Crystallisation of the metal in iie irons and possible meteorite analog

Abstract

The metal of the IIE irons has evidence of fractionation in the depths of the asteroid, but the presence of a fine-grained structure is incompatible with its endogenous origin. It was assumed that the metal underwent remelting on the surface of the parent body. Data on the mineragraphy, mineral and chemical composition of IIE irons (Elga, Verkhnodniprovsk, Tobychan, Miles and Watson) indicate that the relatively fine-grained metal structure and xenomorphic schreibersite grains were probably formed by crystallization from the melt.
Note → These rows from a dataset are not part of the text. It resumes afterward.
[PET-OMat-S (machine-learned potential)] Pb2HfZrO6 (space group P1), at 6 GPa (remark: without LO-TO splitting): highest Γ-point phonon frequency = 786 cm^-1
[MACE-MPA-0 (machine-learned potential)] Hf2N3V2 (space group I4/mmm, #139): modulus of rigidity (Hill average) = 99.25 GPa, polycrystalline Young's modulus (Hill) = 256.8 GPa, elastic stiffness coefficient c11 = 449.1 GPa, elastic stiffness coefficient c12 = 129.2 GPa, elastic stiffness coefficient c13 = 125.9 GPa, elastic stiffness coefficient c33 = 263.7 GPa
[PBEsol on HSE06 bands+SOC] CGa3N3Si (space group Pm, #6): mean mobility of electrons over crystal directions at room temperature = 1036 cm²/Vs, hole mobility μ_h at room temperature (averaged over directions) = 115.9 cm²/Vs
[LDA] AgInLaZn (space group F-43m, #216): electronic DOS in a window of about ±0.2 eV centered on the Fermi energy = 0.420 states/eV per atom, mean magnitude of the group velocity on the Fermi surface = 7.707 10⁵ m/s
[PBEsol] Mg2Zn3Se3TeS (space group Cm): aggregate shear-wave velocity V_S = 2.199 km/s, Debye temperature derived from elastic moduli = 254.0 K
[PET-MAD-S 1.6 (machine-learned potential)] Rb2KCl3 (space group P-3m1): elastic stiffness coefficient c44 = 14.77 GPa, Poisson's ratio from the Hill-averaged bulk and shear moduli = 0.249, polycrystalline longitudinal sound velocity = 3.457 km/s, aggregate shear-wave velocity V_S = 1.997 km/s, Debye temperature derived from elastic moduli = 203.0 K
[PBEsol] PdSi2 (space group Fm-3m, #225), keeping the PdAl2 lattice: electronic DOS in a window of about ±0.2 eV centered on the Fermi energy = 0.333 states/eV per atom, mean magnitude of the group velocity on the Fermi surface = 8.016 10⁵ m/s
[TPSS] CsF6FrPb2 (space group Fm-3m, #225): calculated VBM–CBM gap = 3.01 eV
[PBEsol] MoTe4Zr (space group Pmmn, #59) (remark: doubtful: it includes the strain energy of another functional's geometry): enthalpy of formation = -0.47 eV atom⁻¹
[HSE06] Mo2WRu3Ni6 (space group C2/m): calculated VBM–CBM gap = 0.00 eV
[Stillinger-Weber (force field)] Cd4HgSeTe4 (space group R3m, #160), +0.75% isotropic strain within the (0001) plane: V/N = 32.9 Å3/atom
[r2SCAN] Al2CuLiTe4 (space group I-4, #82): calculated E_g^dir = 2.041 eV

According to the calculated data on the bulk composition of the Elga metal and on the Fe-Ni-P phase diagrams, the crystallization of the first γ-Fe grains began at ~1511°С and ended at ~1060–1100°С with the formation of polygonal crystals of cm-sized taenite and xenomorphic schreibersite along their boundaries. The identical composition of xenomorphic schreibersite, both along the borders of the taenite grains and on the rims around nonmetallic inclusions, indicates their simultaneous formation. Among four generations of schreibersite, the xenomorphic schreibersite is distinguished by a high Fe/Ni ratio. It is also noted that the higher the crystallization temperature of schreibersite, the less nickel content in this schreibersite. Similar metal structures were found in other types of meteorites: in the IAB irons and in metal of some mesosiderites, and the impact mechanism of formation is considered the most likely for them. Thus, the mechanism of formation of the IIE irons by shock remelting of fractionated metal and mixing with silicate fragments in the conditions of the parent surface may have analogues among other types of meteorites.